Now, admittedly, there are a lot of reasons for the first request and the firsthtml page could have a large difference in requestId:

  1. The site is hosted far away from Dulles, the RTT is long (I do see a large percentage of foreign websites in this list.)
  2. It could be that another device was testing a site with a bunch of small files in between the 2 requests.
  3. Or, the page in question has a huge number of redirects.
    So, the goal is to find the #3 data. As you might expect, there are a few sites with a large delta, quickly dropping to small values. If we sort the sites from highest delta to lowest, we get a chart like below:

So, the site we are looking for, the “I can’t believe that this site redirects THAT many times” is over to the left somewhere. There are 46 sites with a requestId >10 and 365 sites with a requestID difference >4 in this data set.

Here’s where I got into a bit of brute force in my hunt for “the site.” I have all of the page ids, so I can just count the # of steps in between for each one:

SELECT pageid,requestid, url, status, firstHtml, firstReq
FROM httparchive:runs.2015_01_01_requests_mobile as requests
Where pageid =
order by requestid asc;

Here are the results of the first 46 (where the difference in requested is 10 or greater):

It should be evident why I stopped checking after the requested difference at 10. The record holder for the mobile site with the greatest number of redirects wins out at 10! It is for a job search company in Russia. To double check, I re-ran this site in WebPageTest.org on a Moto G. Here is a screenshot of the waterfall:

Now there are 11 redirects before code is rendered! A full 12s of customer ping-pong before even the first HTML page is requested. (Here is an appropriate place to insert a This is Spinal Tap reference, but I will leave that the reader.)

Of the 2 sites with 6 redirects, again we have another Russian site, but also a popular toy company (note that they redirect all the image requests too!). Again, this is a Moto G in WebPageTest:

In response to my last post, I received a tweet reminding developers to cache their 302s for the return visit.

Here is the cached view of the waterfall (and you’ll guess how well those 30xs are cached):

OUCH! 19 requests: 74% are redirects.

I believe that it is likely that there are more mobile sites that tax their users with 6-9 redirects before loading any useful content.

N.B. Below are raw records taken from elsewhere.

sodium vanadium trioxide
Bandgap: 3.1 eV

iron(III) vanadate
Bandgap: 2.1 eV

V3Re
Bandgap: 0 eV

trilithium vanadate
Bandgap: 3.87 eV

Ti0.9532V0.0468O2
Bandgap: 3.12 eV

Na2CaV4O12
Bandgap: 2.92 eV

Values from experiment

composition & method & piezoelectric coefficient d14 [pC/N] \\
\hline
ZnS (cubic) & experiment & 3 \\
Experiments find that Ir (mean of repeated cooldowns) has a superconducting temperature of 0.099 K.

Experiment gives Rb0.24WO3 (hexagonal tungsten bronze, approximate value) a superconducting temperature of 1 K.

Experiments find that HgBa2CuO4 (tetragonal Hg-1201) has a superconducting temperature of 94 K.

Experiment gives Nb0.358Ti0.642 (Nb-48 wt% Ti) a superconducting temperature of 9.5 K.

Experiments find that RbCs2C60 (ambient pressure) has a superconducting temperature of 33 K.

Experiment gives Ti0.495V0.5Ta0.005 (polycrystal, β, as-cast) a superconducting temperature of 7.8 K.

Experiment gives V3Ga (A15, approximate, formed at 800 C) a superconducting temperature of 14 K.

Experiments find that MgB2 (polycrystal, onset) has a superconducting temperature of 39 K.

Experiments find that OsReY has a superconducting temperature of 2 K.

Experiments find that GdBa2Cu3O7 (film, epitaxial (001) MOCVD film on LaAlO3, oxygen annealed) has a superconducting temperature of 91 K.

Experiment gives YBa2Cu3O7 (approximate maximum at optimal doping) a superconducting temperature of 90 K.

Experiments find that YbGa1.31Si0.69 (P6/mmm, polycrystal, AlB2 type, onset) has a superconducting temperature of 1.9 K.

Experiments find that TlBa2Ca2Cu3O9 has a superconducting temperature of 105 K.

Experiment gives Rb2CsC60 (fcc) a superconducting temperature of 31 K.

Experiments find that V3Ga (Pm-3n, A15, annealed 3 weeks at 610 °C, slow cooled) has a superconducting temperature of 15 K.

Experiments find that NbO (cubic) has a superconducting temperature of 1.4 K.

Experiments find that Rb3C60 has a superconducting temperature of 30 K.

Experiment gives YBa2Cu3O7 (ceramic, orthorhombic perovskite, approximate; oxygen-deficient O7-y) a superconducting temperature of 90 K.

Experiments find that Tc0.9988Ni0.0012 (hcp) has a superconducting temperature of 7.8 K.

Experiments find that YbBa2Cu3O7 has a superconducting temperature of 87 K.

Experiments find that Mo6Se7Br (Chevrel phase, rhombohedral) has a superconducting temperature of 7.1 K.

Experiments find that Co0.2Ni0.1Cu0.1Rh0.3Ir0.3Zr2 (I4/mcm, CuAl2-type tetragonal) has a superconducting temperature of 8 K.

Experiments find that CsNa2C60 (fcc, diamagnetic onset) has a superconducting temperature of 12 K.

Experiments find that HgBa2Ca2Cu3O8 (P4/mmm, maximum Tc, oxygen content 8+δ) has a superconducting temperature of 135 K.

I am sure someone (with stronger SQL-fu) than I could work out a query to automatically test all of the sites with a large delta between the first request and first html.

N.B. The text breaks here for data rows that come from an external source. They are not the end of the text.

PuF4 (298 K) | experimental | density 6.95 g/cm³
Tb3I(SiS4)2 (calculated from X-ray cell) | experimental | density 4.858 g/cm³
CuLu3.33Pb1.5S7 (monoclinic, calculated from X-ray cell) | experimental | density 6.724 g/cm³
PbO2 (α, orthorhombic) | experimental | density 9.8 g/cm³
Co2SiO4 (Fd-3m, spinel, from X-ray cell) | experimental | density 5.174 g/cm³
Pb0.965La0.025Ti0.965Mn0.01O2.9525 (ceramic, tetragonal perovskite, 1.5% porosity, nominal composition) | experimental | density 7.87 g/cm³
CuSe (P63/mmc, klockmannite, measured density, synthetic) | experimental | density 5.99 g/cm³
Mg2Si (cubic, approximate value, 293 K) | experimental | density 2 g/cm³
Er2Ge2O7 (P41212, X-ray density) | experimental | density 6.94 g/cm³
Na2Ca4Al10Si26O72(H2O)28 (C2/m, stilbite, typical composition) | experimental | density 2.16 g/cm³
CaZnSiO4(H2O) (Cc, clinohedrite, measured specific gravity) | experimental | density 3.33 g/cm³
B4C (ceramic, 99.9% dense, sintered at 2173 K, 298 K) | experimental | density 2.52 g/cm³
SnO2 (P42/mnm, cassiterite, pure material) | experimental | density 6.99 g/cm³
SiC (P63mc, 6H, 300 K) | experimental | density 3.2154 g/cm³
SnSe | experimental | density 6.18 g/cm³
Al2O3 (R-3c, corundum) | experimental | density 3.988 g/cm³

However, the brute force method of testing all of the pages has answered the question “what is the maximum number of redirects before loading content?” The answer is 10 (or 11, as seen on the Moto G).


#2

@doug_sillars instead of relying on requestid’s why not follow the chain based on status and resp_location? An example query that singles out pages that force a redirect:

SELECT url, status, resp_location 
FROM [runs.2015_01_15_requests] 
WHERE firstReq = true AND status != 200

Given above results you can then query the requests table for resp_location = url and repeat the same logic to follow the chain.

/cc @fhoffa perhaps you have some tips for how to best script such a query?
/cc @stevesoudersorg requests table has a redirectUrl field, but it’s empty for all records. Bug?